There are usually several data preprocessing steps required before applying any machine learning algorithms to data. These are required by the nature of available data and algorithms. Below are listed few common instances where data preprocessing is required. Recall in this context, attributes are variables (columns in the data spreadsheet) and each row in this column is a data value. A target or label attribute is the dependent variable which is being predicted.
- Data Scaling: Some algorithms, such as k-nearest neighbors are sensitive to the scale of data. If you have one attribute whose range spans millions (of dollars, for example) while another attribute is in a few tens, then the larger scale attribute will influence the outcome. In order to eliminate or minimize such bias, we must Normalize the data. Normalization implies transforming all the attributes to a common range. This is easily achieved by dividing each attribute by its largest value, for instance. This is called Range Normalization. Different software’s have different ways to achieve this task. For example, in Dell Statistica 12 you can do this by ‘Standardisation‘ in the data tab, whereas in RapidMiner, it can be done by Normalization.
- Data Transformation: Some algorithms do not work on the value types of certain attributes. For example, if the target or label variable is categorical, then you cannot use regression or generalized linear models to predict it. In this case you will need to transform the label attribute into a continuous variable. Similarly in the converse case, if the label attribute is polynomial (multiple categories), you cannot use a classification algorithm such as logistic regression, which only works with binomial (yes/no, true/false) type variables. In any such situations, data type transformations are required. For Statistica see this example and for in RapidMiner its called Normalization
- Data set is too large or imbalanced. The first of these scenarios is quite common: the entire space of big data analytics is dedicated to address these kinds of issues. However, big data infrastructure may not always be available and you may have to analyze data in-memory. If you know that the data quality is high, you may be better off simply sampling the data to reduce the computational expense. Sampling implies we only use a portion of the data set. The question then becomes which portion to use. The simplest solution is to randomly select rows from the dataset. However, this may create bias in the testing and training samples if the random sample selected has either too few or too many examples from one of the outcome classes. To avoid this you may want to stratify the sampling. This ensures that the sample chosen has exactly the same proportion of classes as in the full dataset. A related problem is that of imbalanced datasets which is requires a complete discussion altogether.
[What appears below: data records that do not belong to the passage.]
Calculated properties

Formula & Symmetry & Case & Functional & Remark & Result \\
\hline
TaSi2C3 & P3m1 & - & PET-OMat-S (machine-learned potential) & without LO-TO splitting & highest zone-center phonon frequency 806 cm⁻¹ \\
Ag2PdO2 & Immm & +3.6% biaxial strain in the (001) plane, other dimensions held & DFT (PBE) & doubtful & energy relative to the unstrained cell 24.37 meV/atom \\
Ca-Pd compound CaPd5 & No. 191 & - & DFT-LDA & - & computed band gap 0.00 eV \\
Al3As2Bi & P3m1 & - & PBEsol0 & - & computed smallest direct gap 1.004 eV \\
Lu2CuS4 & I4/mmm & - & MACE-MPA-0 (machine-learned potential) & - & volume 19.7 Å³ per atom \\
ScGaO3 (scandium gallium oxide) & No. 148 & - & DFT-LDA & doubtful & mean electron effective mass 1.35 electron masses \\
CoZnO3 (cobalt zinc oxide) & No. 148 & - & MACE-MPA-0 (machine-learned potential) & - & volume 9.7 Å³ per atom \\
HfGe2NbO8 & No. 21 & -2.4% uniaxial strain along [010] & DFT (PBE) & - & density of states within about 0.4 eV of the Fermi level 0.248 states/eV per atom; energy relative to the unstrained cell 2.766 meV/atom; uniaxial stress, positive in tension -2.686 GPa \\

But for the sake of brevity, one of the solution for RapidMiner is given here and here
- Data has missing values: because of inability to measure on some attributes or errors. Some algorithms, such as neural networks or support vector machines, cannot handle missing data. In such situations, we have two options: replacing missing values by a mean, median, minimum or maximum or zero. However a better option would be to impute missing value. The way this works is to treat the attribute which has missing values as an intermediate target variable and predict the missing values using examples for which values are not missing. Clearly, for either of these approaches to work, the proportion of values missing must be “small”. As a thumb rule, attributes with more than a third of values missing must be reconsidered for inclusion in the modeling process.
- Despite the big data analytics capabilities that are gaining ground, from an efficiency point of view, it still makes sense to measure and weight the influence of different variables on the label attribute before building any models. The objective is to identify and rank the influence of each attribute on the label. It makes sense to remove attributes which have either a low influence on the target or high correlation to other independent variables. Very little prediction accuracy is lost by removing such attributes. In Statistica, you can use correlation matrices in the Basic Statistics tab whereas in RapidMiner, you can refer to this blog post
In most real world data analytics situations we will encounter one or more of these scenarios. Poorly prepared or unprepared data will render the predictive models unreliable. While the time spent on any or all of these, may seem high, it is totally justified: experienced data miners understand and live the rubric that 80% of data mining is really data preparation.